25.8.11

Stupid Things About Torchwood: Week 7


Just three more of these left. Thank god.

1 - Gwen Cooper: Coward, Villain.



When we left Gwen, she'd just discovered that, due to her own incompetence, her family had been grabbed by the evil conspiracy responsible for the Miracle. She's asked to bring Jack to the villains, which she immediately does. That's right - Gwen is faced with having to choose between betraying Jack and putting the whole world at risk, or putting her family at risk and working with Jack to get her family back another way. Her immediate reaction? "Screw the whole world, I'm looking out for me!"

So if you were looking to associate that behaviour with a certain archetype, would it be the hero, or the villain?


2 - The writers of Torchwood: Cretins.

Gwen announces, while kidnapping Jack at the beginning of the episode, that she's thought it through, and there's no possible way to defeat the scheming villains and rescue her family. Except the show needs the whole 'kidnapped family' thing to be resolved by the end of the episode, and since the writers aren't very good, they can't thing of a clever way to do it, so they have to make the villains out to be idiots.
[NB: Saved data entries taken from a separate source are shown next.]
Computed values

(Sn_Ga + F) near the a-SiO2/a-InGaZnO4 interface (model 2), depth in a-InGaZnO4 = 3.9 Å, relative to interface 1
functional: HISS
remark: one site in one model; not checked against measurements
ΔE_pass relative to F2 molecules, EF at mid-gap of a-InGaZnO4 (negative = exothermic): -1.24 eV
reaction energy for passivating the defect with HF and liberating 1/2 H2, Fermi level at the middle of the amorphous InGaZnO4 band gap (exothermic negative): 1.80 eV

oxygen vacancy with 2 incorporated fluorine atoms near the interface of amorphous Al2O3 on amorphous InGaZnO4, depth in a-InGaZnO4 = 2.4 Å, relative to interface 1
functional: HISS
remark: one site in one model; a nearby site is lower; a lower state of another sort isn't counted; a lower structure may be missing; not checked against measurements
ΔE_pass relative to F2 molecules, EF at mid-gap of a-InGaZnO4 (negative = exothermic): -6.23 eV
passivation energy by reaction with 2 HF molecules and release of H2, negative if exothermic, Fermi level at midgap of amorphous InGaZnO4: -0.15 eV

oxygen vacancy with 2 incorporated fluorine atoms near the interface of amorphous HfO2 on amorphous InGaZn4O7, depth in a-HfO2 = 0.2 Å, relative to interface 1
functional: HISS
remark: one site in one model; the defect moves or rebonds away from this site; a lower structure may be missing; not checked against measurements
ΔE_pass relative to F2 molecules, EF at mid-gap of a-InGaZn4O7 (negative = exothermic): -3.58 eV
passivation energy by reaction with 2 HF molecules and release of H2, negative if exothermic, Fermi level at midgap of amorphous InGaZn4O7: 2.50 eV

oxygen vacancy with 2 incorporated fluorine atoms near the interface of amorphous Al2O3 on amorphous In3GaZn2O8, depth in a-Al2O3 = 0.4 Å, relative to interface 2
functional: DFT-HSE06
remark: one site in one model; a nearby site is lower; a lower state of another sort isn't counted; includes a wider rearrangement of the stack; a lower structure may be missing; not checked against measurements
ΔE_pass relative to F2 molecules, EF at mid-gap of a-In3GaZn2O8 (negative = exothermic): -5.75 eV
passivation energy by reaction with 2 HF molecules and release of H2, negative if exothermic, Fermi level at midgap of amorphous In3GaZn2O8: 0.06 eV

near-interfacial C DB (three back bonds to Si) with added F in a stack of SiO2 on {0001}-oriented 4H-SiC, 0.9 Å into the 4H-SiC from its (000-1) carbon-face interface with SiO2 (interface 2)
functional: DFT-HSE06
remark: one site in one model; the site was built around H, so may be tight; a lower structure may be missing; not checked against measurements
energy change on passivation with the atomic chemical potential set by F2 molecules and the Fermi level at the center of the 4H-SiC bandgap (negative if energy is released): -3.04 eV
passivation reaction energy (negative if exothermic) from HF, releasing 1/2 H2 (Fermi level at mid-gap of 4H-SiC): -0.13 eV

Computed values

- RuH(PF₃)₃ on Ru(0001): rev-vdW-DF2 (remark: some starts fell apart, so it may be short-lived) shortest Ru_ads–Ru_surf distance 2.65 Å, shortest interfacial H–Ru bond, adsorbate H to surface Ru 1.96 Å, d_max(Ru-P) within the adsorbate 2.21 Å, d_max(F-P) within the adsorbate 1.59 Å, intra-adsorbate Ru–H bond length 1.93 Å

Simulation summary

## SrYNO [P4/mmm]
MACE-MPA-0 (machine-learned potential) results
volume: 16.1 A^3/atom

## Ga2AlB2N5 [R3m]
HISS results
volume: 8.8 A^3/atom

Here are the circumstances of Gwen's pressganging.

1 - The villains can see what she sees, including reading the lips of people she's talking to, but can't hear anything.
2 - Despite the fact that this 'tracking the contacts' thing means that they should be able to find out where she lives and just grab Jack for themselves, or at least follow her, they do nothing of the sort, instead simply trusting her to follow their instructions.
3 - Gwen's family are all being held in their own home, with their entirely traceable cellphones sitting on the table in front of them.
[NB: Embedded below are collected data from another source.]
[r2SCAN] Sc5Pt4In in P4/mmm, tetragonal: unscreened plasma energy of free electrons = 5.70 eV, least unscreened plasma energy over polarisations = 4.65 eV, lowest plasmon = 12.10 eV, plasmonic quality −ε1/ε2 at 633 nm = 0.48, sunlight absorbed by an opaque piece = 40 %, daylight through a 10 nm film = 47 %
[r2SCAN] TbIr3B2 in P6/mmm, hexagonal: unscreened plasma energy of free electrons = 4.39 eV, least unscreened plasma energy over polarisations = 3.37 eV, sunlight absorbed by an opaque piece = 44 %, daylight through a 10 nm film = 22 %, mean interband ε2 from 800 to 2500 nm = 30
[r2SCAN] AgAl3 in R-3m, rhombohedral: unscreened plasma energy of free electrons = 9.39 eV, least unscreened plasma energy over polarisations = 9.27 eV, lowest plasmon = 14.79 eV, plasmonic quality −ε1/ε2 at 633 nm = 1.2, sunlight absorbed by an opaque piece = 16 %, daylight through a 10 nm film = 11 %
[r²SCAN+rVV10] Au2InBi2 in P6_3/mmc, hexagonal: unscreened plasma energy of free electrons = 5.33 eV, least unscreened plasma energy over polarisations = 4.94 eV, lowest plasmon = 10.90 eV, plasmonic quality −ε1/ε2 at 633 nm = 0.76, sunlight absorbed by an opaque piece = 29 %, daylight through a 10 nm film = 20 %
[r²SCAN+rVV10] AgBi in P2_1/m, monoclinic: unscreened plasma energy of free electrons = 7.36 eV, least unscreened plasma energy over polarisations = 7.16 eV, lowest plasmon = 10.62 eV, plasmonic quality −ε1/ε2 at 633 nm = 0.66, sunlight absorbed by an opaque piece = 27 %, daylight through a 10 nm film = 22 %
[r2SCAN] SrLa5N6 in C2/m: unscreened plasma energy of free electrons = 2.27 eV, least unscreened plasma energy over polarisations = 1.99 eV, lowest plasmon = 1.02 eV, width of clear window above plasmon = 0.02 eV, sunlight absorbed by an opaque piece = 74 %, daylight through a 10 nm film = 67 %
[r2SCAN] NbVCu2Si4 in P4mm: unscreened plasma energy of free electrons = 1.82 eV, least unscreened plasma energy over polarisations = 1.70 eV, lowest plasmon = 19.91 eV, sunlight absorbed by an opaque piece = 47 %, daylight through a 10 nm film = 16 %, width of hyperbolic range = 0.00 eV
[r2SCAN] Rh2AuSi4 in R-3m: unscreened plasma energy of free electrons = 6.33 eV, least unscreened plasma energy over polarisations = 4.42 eV, lowest plasmon = 18.91 eV, plasmonic quality −ε1/ε2 at 633 nm = 0.26, sunlight absorbed by an opaque piece = 39 %, daylight through a 10 nm film = 39 %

DFT results

| formula | symmetry | system | method | remark | result |
|---|---|---|---|---|---|
| ZrZn3 | Pm-3m | - | HSEsol | - | calculated bandgap 0.00 eV |
| GeSbSe₃ | R3̄ | - | rVV10 | - | cell volume per atom 27.7 A^3/atom |
| LaLuNb₂O₈ | I4̄ | - | r2SCAN+D3(BJ)-ATM | - | cell volume per atom 12.9 A^3/atom |
| α-magnesium dichloride | R3̄m | [11̄00]–[112̄0] shear strain: +3.6% | r2SCAN+D3(BJ) | without LO-TO splitting | top zone-centre optical mode 353 cm-1 |
| Al3B2P3N2 | R3m | - | r2SCAN+SOC | doubtful: it includes the strain energy of another functional's geometry | formation energy -0.27 eV per atom |
| TiCoIrSn | I4̄m2 | - | DFT (PBEsol) | - | polycrystalline shear modulus in the Voigt-Reuss-Hill approximation 79.82 GPa; VRH Young's modulus 212.9 GPa; elastic stiffness constant C11 272.3 GPa; elastic stiffness constant C12 184.1 GPa; elastic stiffness constant C13 169.7 GPa; elastic stiffness constant C33 331.7 GPa |
| TlSe-type InGaTe₂ | - | +2% equibiaxial strain in (110) | hybrid DFT (HSE06) | - | calculated bandgap 0.33 eV |
| Ca2IrSi | Amm2 | - | hybrid DFT (HSE06) | - | D(E) averaged from about 0.2 eV below to about 0.2 eV above EF 0.375 states/eV per atom; avg. Fermi velocity vF 4.931 10⁵ m/s |
| ZrAgPdAu | Pmmm | - | DFT (r2SCAN) | - | formation energy -0.30 eV per atom |
| Cs₂NaZnF₆ | Fm3̄m | under an applied pressure of 4 GPa | DFT (r2SCAN) | - | cell volume per atom 15.3 A^3/atom |
| NaAgF₂ | P6₃/mmc | - | r2SCAN+D4 | without LO-TO splitting | top zone-centre optical mode 405 cm-1 |
| BeLiAgGeS₄ | I4̄ | - | DFT (PBEsol) | - | K0 63 GPa |
| Ba₂Cu | P3̄m1 | - | HISS+SOC | - | calculated bandgap 0.00 eV |
| Pd₂AuSn₂ | P3m1 | - | PET-OMat-S (machine-learned potential) | - | formation energy -0.39 eV per atom |
| Y₄Ga₂N | I4/mmm | - | hybrid DFT (HSE06) | - | D(E) averaged from about 0.2 eV below to about 0.2 eV above EF 0.379 states/eV per atom |
| ZrTi₂Ag₃Zn₃In₃ | Cmm2 | - | PBEsol+DMFT | - | maximum dynamically screened moment of a d shell in the paramagnetic state 0.421 μB; maximum instantaneous local moment of a d shell 1.727 μB; effective mass enhancement 1.296 |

First-principles data

Calculations on tetragonal K2RuCl4Br2 [I4/mmm, No. 139] with GGA-PBEsol yield a lowest q = 0 optical phonon frequency ν_opt (minus sign if imaginary) of -27.76 cm-1.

Simulation summary

In₂S₃ in Ia3̄, no. 206 | HSE | theoretical bandgap 1.61 eV; vs measured: In2S3 (β, I41/amd): band gap = 2.0 eV
CaAl₂As₂ in P6₃/mmc, no. 194 | DD-r²SCANH with spin-orbit coupling | theoretical bandgap 0.96 eV
KCu₇Mn₄Ge₄Se₁₆ in P1, no. 1 | HSE | theoretical bandgap 1.33 eV
AlSbSiO₆ in P4₂nm, no. 102 | DD-r²SCANH with spin-orbit coupling | theoretical bandgap 6.21 eV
DFT results

Tl2PtBrCl5 in I4mm / r2SCAN+rVV10 / hole effective mass mh* in the (001) plane 1.4 m₀ / hole effective mass along [001] 3.6 m₀
TaNb3Mn8 in P1 / DFT (r2SCAN) / avg. Bader vol. (Ta) 17.0 Å^3 / avg. Bader vol. (Nb) 16.0 Å^3 / avg. Bader vol. (Mn) 13.7 Å^3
TiSiC2 (11-20) (P6_3mc, no. 186), 6.4 Å thick film / DFT (PBE) / ionization potential 4.2 eV
MgHgZn2S4 (P3m1) / DFT (PBEsol) / energy of formation -0.8 eV per atom
CdI2-type platinic oxide, freestanding sheet, number of layers: 1 / r2SCAN+D3(BJ) / ionization potential 7.3 eV
BaPbSr2Sn4O12 (P4/mmm, no. 123) / HSE06@PBE / calculated band gap 3.0 eV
Computed values

| formula | case | functional | remark | core-level Zn 2p binding-energy shift (relative to its element's mean in the defect-free film, mean over 14 sites where that is Zn) [eV] | core-level Zn 2p binding-energy shift (relative to its element's mean in the defect-free film, lowest of 14 sites where that is Zn) [eV] | core-level Zn 2p binding-energy shift (relative to its element's mean in the defect-free film, highest of 14 sites where that is Zn) [eV] | core-level Zn 2p binding-energy shift (relative to its element's mean in the defect-free film, mean over the 9 sites where it's bonded to 3 O and 1 H) [eV] | core-level Zn 2p binding-energy shift (relative to its element's mean in the defect-free film, mean over the 4 sites where it's bonded to 4 O and 1 H) [eV] |
|---|---|---|---|---|---|---|---|---|
| non-crystalline InGaZnO4 formed by cooling at 270 kelvin per picosecond | nearest metal to an H on metal at interstitial H (charge -1) | LAK ΔSCF on r2SCAN geometries | not checked against measurements; a learned potential made the glass; without the cell's charged background, about 0.2 eV higher per unit of positive charge; some sites aren't minima in HSE06; some sites include a lasting rearrangement of the glass; most sites probably have a lower form | 0.01 | -0.77 | 0.57 | -0.08 | 0.14 |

orthorhombic Nb₂AgRuIr₂Cu₂ [#47], 1:1 superlattice / PBEsol / heat of formation: -0.1 eV atom⁻¹
orthorhombic Nb-Ni-Pt compound NbNiPt [#59], 2:2 superlattice / r²SCAN / heat of formation: -0.5 eV atom⁻¹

DFT results

[DD-RSH-CAM] hafnon (HfSiO4), B_{Si} defect (remark: this method missed its lab check): lowest stable charge = -1 e
[LC-ωPBE-D3(BJ)/SMD//B3LYP-D4] aqueous cleavage of the Si-N bond of Si(NHSiH3)2F-NHSiH3 (a cluster model of silicon nitride) by water (helped by NH4⁺), associative alternative to the lowest reaction path identified, at 1 M etchant with 3 more explicit waters (remark: this method missed its lab check; ωB97M-V's Si-N barriers are far below those from measured etch rates): Gibbs energy barrier at 25 °C (largest rise from the reactants or any minimum reached first) = 69.2 kJ/mol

I'm sure, given that situation, considering the fact that Gwen could literally pick up a cell phone, dial her friend in Cardiff PD and get the whole family thing sorted in a matter of minutes so long as she kept it out of her eyeline, literally anyone could think of a dozen clever ways to get out of this situation without turning evil and betraying their best friend.

Gwen comes up with none of them. She doesn't even try.
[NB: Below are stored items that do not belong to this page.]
DFT results

Compound, Space group, System, Functional, Remark, Result, observed
Al2S2Te, I41md, on the lattice of Ga2S2Te, PBE0, -, "calculated direct gap Eg,dir 4.393 eV", -
Sc₂ZnSnO₆, R3, +2% axial strain in the [0001] direction, DFT (PBEsol), -, "calculated direct gap Eg,dir 3.023 eV", -
Lu2Si2O7, C2/m, -, TASK, -, "calculated direct gap Eg,dir 7.285 eV", "optical gap 7.15 eV (10 K, exciton peak in synchrotron VUV luminescence excitation)"
ordered Mg₀.₅Cd₀.₅S₀.₇₅Se₀.₂₅, R3m, -, HSE06 hybrid DFT, -, "calculated direct gap Eg,dir 2.260 eV", -
CdAt2, P42/nmc, -, rVV10, -, "calculated direct gap Eg,dir 0.804 eV", -
Mg₅ZnO₆, P-3m1, +2.25% biaxial strain parallel to (0001), revM11, -, "calculated direct gap Eg,dir 11.23 eV", -
Hg₂Zn₄SeTe₅, P3m1, -, HSEsol, -, "calculated direct gap Eg,dir 0.398 eV", -
Si₄S₇O, P1, -, HSE06 hybrid DFT, -, "calculated direct gap Eg,dir 4.037 eV", -
rock-salt CsF, Fm-3m, +2.25% biaxial strain in the (001) plane, GW (G0W0 from PBE), -, "calculated direct gap Eg,dir 8.328 eV", -
ordered Mg₀.₂Cd₀.₈S₀.₆Te₀.₄, R3m, using the MgZn₄S₃Te₂ cell parameters, HSEsol, -, "calculated direct gap Eg,dir 1.080 eV", -
SrCaMgPAs, Cmc21, at 1 GPa, HSE06 hybrid DFT, -, "calculated direct gap Eg,dir 1.980 eV", -
Sc₅GaN₆, Pmmm, -, DFT (PBEsol), -, "calculated direct gap Eg,dir 0.209 eV", -
NaAg₃TiS₄, P-43m, -, TPSS, -, "calculated direct gap Eg,dir 1.970 eV", -
zinc-blende cadmium(II) telluride, F-43m, +1% biaxial strain parallel to (110), DFT (PBEsol), -, "calculated direct gap Eg,dir 0.555 eV", "unstrained CdTe (sphalerite, F-43m): band gap 1.5 eV (at Γ)"
GaAl₂BN₄, I-4, -, DFT-LDA, -, "calculated direct gap Eg,dir 3.022 eV", -
Li₂GeSe₃, Imm2, -, DFT-LDA, -, "calculated direct gap Eg,dir 0.627 eV", -
SrTa₂O₆ (strontium metatantalate), P4/mmm, -, HSE06 hybrid DFT, -, "calculated direct gap Eg,dir 4.170 eV", "SrTa2O6 (orthorhombic, Pnma): band gap 4.4 eV"
CsLiS, P6₃/mmc, -, DSH, -, "calculated direct gap Eg,dir 4.391 eV", -
Sn2SeS3, R-3m, "+2.4% biaxial strain in the (0001) plane, other dimensions held", HSE06 hybrid DFT, -, "calculated direct gap Eg,dir 1.577 eV", -
CaZrGeO5, C2/c, -0.8% biaxial strain in the (001) plane, HSE06 hybrid DFT, -, "calculated direct gap Eg,dir 5.749 eV", -
Ba2ScBiO6, R-3, -1% biaxial strain in the (0001) plane, HSE06 hybrid DFT, doubtful, "calculated direct gap Eg,dir 3.819 eV; strain energy 2.671 meV per atom; half-trace of the in-plane stress tensor (compression negative) -2.974 GPa", -
TiRuTe, F-43m, on the lattice of TiFeTe, QSGW, -, "calculated direct gap Eg,dir 2.361 eV", -
cubic BaF2, Fm-3m, -, evGW@r2SCAN, "doubtful: differences from other cells or methods may come from unequal k-meshes, smearings or other settings", "calculated direct gap Eg,dir 11.05 eV", smallest direct gap 11.0 eV (far-UV reflectance)
orthorhombic indium orthovanadate, -, shear strain of +1.5% between the [010] and [001] directions, r2SCAN+rVV10, -, "calculated direct gap Eg,dir 3.576 eV", -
GGA-PBEsol run on MgTaRh2 in Fm-3m (remark: without LO-TO splitting) finished: maximum zone-center phonon frequency (no LO-TO splitting) = 316 1/cm
MACE-MPA-0 (machine-learned potential) run on Zr2Pd3Ag in P4mm finished: G_VRH = 49.15 GPa, VRH Young's modulus = 132.1 GPa, c11 = 168.9 GPa, c12 = 135.8 GPa, c13 = 104.3 GPa, c33 = 253.0 GPa
GGA-PBEsol run on Au3NbSe2Te2 in Cmm2 (remark: without LO-TO splitting) finished: maximum zone-center phonon frequency (no LO-TO splitting) = 273 1/cm
AM05 run on ZnZr in P-3m1 finished: atomic volume = 18.9 Å³ per atom [measured: ZnZr (Pm-3m): volume 18.56 Å³/atom (diffraction)]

DFT results

monoclinic Si2S3Se [Cm] | HSE06+D3 | theoretical maximum gap around the Fermi energy: 3.788 eV | theoretical gap between the highest occupied and lowest unoccupied levels: 3.788 eV
orthorhombic Mg2YAu [Cmcm], (110) surface, d_slab = 12.1 Å | optB86b-vdW | electronic DOS in a window of about ±0.2 eV centered on the Fermi energy: 0.700 states/eV per atom
hexagonal NaGeSb [P63mc], (10-10) surface, d_slab = 10.4 Å | DFT-PBEsol | theoretical energy gap: 0.00 eV
Zr4Bi3 [I-43d] | DFT-HSE06 | electronic DOS in a window of about ±0.4 eV centered on the Fermi energy: 0.627 states/eV per atom
orthorhombic MnCo2Ga8 [Cmmm] | DFT-PBEsol | longitudinal wave speed cL in a polycrystal: 5.061 km/s | polycrystalline transverse sound velocity: 2.786 km/s | θD from the mean sound velocity: 370.4 K
hexagonal Co2AsTe2 [P63/mmc], ultrathin sheet, 2L | r2SCAN+D3(BJ) | mean nearest-neighbour distance: 2.451 Å | vertical distance between the top and bottom atoms: 13.89 Å | average interlayer distance d: 8.601 Å
Yb5Ag3 [Fmmm], neutral N interstitial, 32-atom cell, Yb-rich | PET-OMat-S (machine-learned potential) (remark: doubtful: it relaxed to a cell whose proportions differ from the given one's by over 8%) | ΔEf: -3.52 eV
ZrWMoN2 [Cc] | PBEsol+DMFT | largest paramagnetic-state d-shell local moment at long times: 0.090 Bohr magnetons | largest instantaneous d-electron local moment: 1.717 Bohr magnetons | quasiparticle mass enhancement 1/Z: 1.053
monoclinic Sn5Ge11 [Cm], point defect P_Sn (site 1 of 5), site fraction 1/15 | DFT-r2SCAN | unit-cell parameter a: 7.271 Å | unit-cell parameter b: 4.204 Å | cell length c: 27.71 Å | average bond length at the dopant site (4 nearest neighbors): 2.585 Å | relative change in volume per atom: -0.961 %
orthorhombic Cr2Fe [Fmmm], (010) surface, d_slab = 9.7 Å | DFT-r2SCAN (remark: doubtful: the cells may be in different spin or electronic states, so their differences needn't come from the stated change) | mean nearest-neighbour distance: 2.420 Å | shortest interatomic distance: 2.393 Å
tetragonal Fr2PtH2 [I4/mmm], (100) surface, d_slab = 8.8 Å | DFT-HSE06 (remark: doubtful: it includes the strain energy of another functional's geometry) | γ_surf: 0.34 J m-2
tetragonal Co4AgAl5 [P4/mmm], (110) surface, d_slab = 8.0 Å | HISS | electronic DOS in a window of about ±0.2 eV centered on the Fermi energy: 0.232 states/eV per atom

What's truly insulting is how the whole situation gets resolved. Rex and Esther are sitting around the office, literally doing nothing while the world burns around them, when the computer beeps with an alert, updating them to the fact that the contact lenses are receiving broadcasts. It's only the fact that the villains took no efforts to disguise their use of the heroes' technology that the team figures out to follow Jack and Gwen, as well as phone Cardiff PD and get the family rescued.

Which, again, Gwen could have just told them to do herself.

3 - FYI, people weren't smarter in the past.

The main body of the episode takes place in a series of flashbacks where we learn about Jack's affair with a random Italian petty criminal. What's the significance of this? Well, Jack inadvertently reveals his unkillability to the the guy, who promptly freaks out, and reveals the secret to dozens of other people.



After a few days of killing Jack for fun, the people have gathered enough of Jack's blood that they're able to use it to create the Miracle some 80 years later - or at least that's what we're led to believe by the fact that at the end of the episode, the still-living Italian guy is said to be the mastermind of the scheme.

I'm not here to criticize this plotting - although this really should have happened six episodes ago, really, the moment that Jack realized that he was the only person on the planet who WASN'T unkillable it should have been utterly clear that he was responsible for the whole thing somehow, and started looking to his own past. What I want to focus on is the reason Jack was in New York in the first place - he was hoping to kill an alien parasite that aliens wanted to use to drive Roosevelt insane so that Hitler would win the war.

Fun and Torchwood-y, right? Well, not so much in the execution. Here is Jack's plan for gaining access to the parasite: Deal bootleg wine in the territory of the local mobster who has the monster, get caught by him, offer himself as an employee for any 'weird jobs' that the mobster might have, assume that the mobster's first job will to be send Jack into a warehouse - completely unsupervised or escorted, mind you - to move the mobster's most valuable property to another warehouse.

Amazingly, this plan works. The mobster, who, as far as the show makes clear, could literally have anyone move this crate at any time, trusts a man he's never met before to deal with his biggest secret. Of course, he's immediately betrayed by Jack, as he profoundly deserved to be.

God, this show.

4 - Wait, but you said-

Are there different sub-conspiracies within this main group? Suddenly the villains want Jack turned over to them so that there can be a lovers' reunion. Which is all well and good, but wasn't the Reaper told to kill Jack just three episodes ago? Unless those orders came from someone else, this would be one hell of a poorly-conceived conspiracy - after all, the villains have supposedly been planning this for decades, and they can't figure out whether they want Jack dead or alive? What would they have done if the Reaper had just shot Jack the way he was supposed to?

5 - I'm sure this will be explained later.



This is the evil cabal who the 20s villains try to sell Jack to. We're not told if they're captains of industry or figures in organized crime, but do you notice anything funny about them?



No, not the ridiculous three-way handshake they perform at the end, the fact that they're comfortably integrated. Is this a very different 1928 than the one we're familiar with? Did racial tensions not exist? Are they the aliens who wanted to kill Roosevelt?